Musk escapes punishment for missing SEC meeting due to rocket launch
Kyiv • UNN
A judge refuses to impose sanctions on Elon Musk for missing a meeting with the SEC to review the launch of a SpaceX rocket. Musk agreed to reimburse the regulator $2923 for airfare for lawyers.
In the United States, a judge has refused to impose sanctions on billionaire Elon Musk for missing a meeting with the US Securities and Exchange Commission (SEC) to watch the launch of one of his rockets, UNN reports citing Bloomberg.
Details
U.S. District Judge Jacqueline Scott Corley said on Friday that there was no need to impose sanctions on Musk, as he had already agreed to reimburse the SEC for $2,923 to cover airfare for three of the agency's lawyers in September. Corley noted that Musk finally met with SEC lawyers to testify on October 3.
The regulator is investigating Musk's purchase of Twitter Inc. shares and statements about his investments before he spent $44 billion in 2022 to buy the social media platform, which he later renamed X.
Musk has had a strained relationship with the SEC for years, starting when the SEC sued him for securities fraud in 2018 after he tweeted that Tesla Inc. was going private.
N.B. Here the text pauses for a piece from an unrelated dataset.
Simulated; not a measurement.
{"formula": "YSeF", "space_group": "P2_1/m", "property": "point defect", "of": {"defect": "interstitial H"}, "method": {"name": "DD-RSH-CAM supercell at one k-point, with the atoms held where r²SCAN left them after a search in PBEsol, and corrected for its size", "program": "VASP 6.6.1, with our DFT code for the band gap and the permittivities, and pydefect 0.10.1 for the correction", "known_error": "Hydrogen's levels were 0.13 eV from measured ones on average in eight semiconductors, though in wide gaps it came out deep where a shallow state is also seen."}, "notes": ["Charges from +1 to −3 were calculated, in a supercell of 72 atoms whose images lie 10.0 Å apart. There, at one mean-value k-point, away from Γ, VASP relaxed 18 defect structures with PBEsol, and then, with r²SCAN, the best at each charge that the defect held. A relaxation stops, often at its first step in the second functional, once it is predicted to gain under 4 meV more in the first or 8 meV in the second, and that gain is counted. One that runs out of steps may have up to 50 meV left. The size correction (after Kumagai and Oba) uses a static permittivity of 12.8 to 13.7 by axis.", "Only its likeliest places were calculated, so a lower one may have been missed. Only the nearest neighbours are listed, so longer bonds may be left out.", "In our tests on seven alkali halides, DD-RSH-CAM's gap was within 0.45 eV of the measured one in five, and 0.8 and 1.3 eV too wide in the two fluorides. So this gap may be too wide, and levels may lie nearer one edge or both than is given.", "The remaining notes are on the crystal's structure and ground state.", "The gap in r²SCAN is typically 20 to 30% too narrow, by our tests."], "structure": {"cell": {"a": 9.982, "b": 4.086, "c": 13.033, "beta": 104.73}, "sites": [["Y", "2e", 0.0389, 0.25, 0.3799], ["Y", "2e", 0.377, 0.25, 0.8864], ["Y", "2e", 0.5443, 0.25, 0.3726], ["Y", "2e", 0.8831, 0.25, 0.8609], ["Se", "2e", 0.1602, 0.25, 0.9885], ["Se", "2e", 0.3289, 0.25, 0.4819], ["Se", "2e", 0.5868, 0.25, 0.7708], ["Se", "2e", 0.7579, 0.25, 0.2642], ["F", "2e", 0.0859, 0.25, 0.2062], ["F", "2e", 0.5503, 0.25, 0.0444], ["F", "2e", 0.9128, 0.25, 0.6935], ["F", "2e", 1.0189, 0.25, 0.5501]], "relaxed_in": "r²SCAN", "starting_structure": "a calculated one from the Materials Project"}, "values": {"host_band_gap_eV": 3.71, "stable_charges": [1, -1], "transition_levels": [{"charges": "+1/-1", "above_valence_band_eV": 2.23, "below_conduction_band_eV": 1.48}]}, "ground_state": {"method": "r²SCAN", "program": "our DFT code", "energy_above_hull_meV_per_atom": 12, "magnetic_order": "none"}, "notes_on_the_results": {"notes": ["VASP then ran DD-RSH-CAM on five of the defect's structures and on the perfect cell, with the atoms held. Those are the states that were stable in r²SCAN or might become so, and the hybrid hasn't tested any other charge. The valence-band top is the perfect cell's highest level, moved by r²SCAN's step from its k-point to the true top, and the gap of 3.7 eV is DD-RSH-CAM's by our DFT code. DD-RSH-CAM's share of exact exchange falls from 100% at short range to 21% at long range, which is the inverse of the crystal's electronic permittivity, and is half way between at 0.4 Å.", "As the Fermi level rises through the gap, the defect's charge goes from +1 to −1. (+1/−1) lies 2.23 eV above the valence-band top and 1.48 eV below the conduction-band bottom. It takes more than one electron at once (negative U), and there the charge 0 lies 0.88 eV higher.", "Counting from the valence-band top, the study from r²SCAN's energies, in HSE06's gap of 3.1 eV, has (+1/−1) at 1.65 eV. That puts (+1/−1) 1.40 eV below HSE06's conduction-band bottom.", "At a charge of +1, it has 1 Se at 1.53 Å. At a charge of −1, it has 3 Y at 2.22 to 2.25 Å and 1 Se at 2.53 Å."]}, "run_times": {"this_property": ["Our DFT code, r²SCAN DFPT permittivity and Born charges with their ground state (24 atoms, 36 k-points, further k-points of its own for the field's response): 75 s on 16 vCPUs (AMD EPYC).", "Our DFT code, RPA@r²SCAN dielectric matrix at one q-point with its ground state (24 atoms, 2 k-points, 2,145 empty bands, 100 eV screening cutoff): 92 s on 16 vCPUs (AMD EPYC).", "Our DFT code, DD-RSH-CAM single point (24 atoms, 18 k-points): 3.8 min on 16 vCPUs (AMD EPYC).", "Our DFT code, DD-RSH-CAM's screened stand-in single point with band energies (24 atoms, 18 k-points, bands at 2 k-points): 4.6 min on 16 vCPUs (AMD EPYC).", "Our DFT code, r²SCAN single point (24 atoms, 18 k-points): 19 s on 4 vCPUs (AMD EPYC).", "Our DFT code, HSE06 single point with band energies (24 atoms, 18 k-points, bands at 2 k-points): 4.5 min on 16 vCPUs (AMD EPYC).", "Our DFT code, r²SCAN single point with band energies (24 atoms, 36 k-points, bands at 4 k-points): 11 s on 16 vCPUs (AMD EPYC).", "Our DFT code, r²SCAN DFPT Γ-point phonons, permittivity and Born charges with their ground state (24 atoms, 36 k-points, further k-points of its own for the field's response): 3.0 min on 16 vCPUs (AMD EPYC).", "pydefect, finite-size charge corrections, 24 runs: 2 to 3 s each on 4 vCPUs, summing to 54 s.", "Its runs, timed or not, include those on the perfect crystal, and the semilocal search for the defect's structures."]}}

During the Twitter investigation, Corley repeatedly ordered Musk to cooperate with the agency after he initially gave two interviews but refused to participate in the third round of questioning.
Musk's lawyer, Alex Spiro, argued that the billionaire's failure to appear at the September deposition was justified because, as the head of SpaceX, he had urgent commitments to travel to Florida to launch a rocket from Cape Canaveral as part of a commercial space mission.
The SEC called on Corley to sanction Musk to remind him that failing to comply with its order was not a "trivial matter," but Spiro argued that his client's voluntary offer to reimburse the agency for $2,923 was sufficient.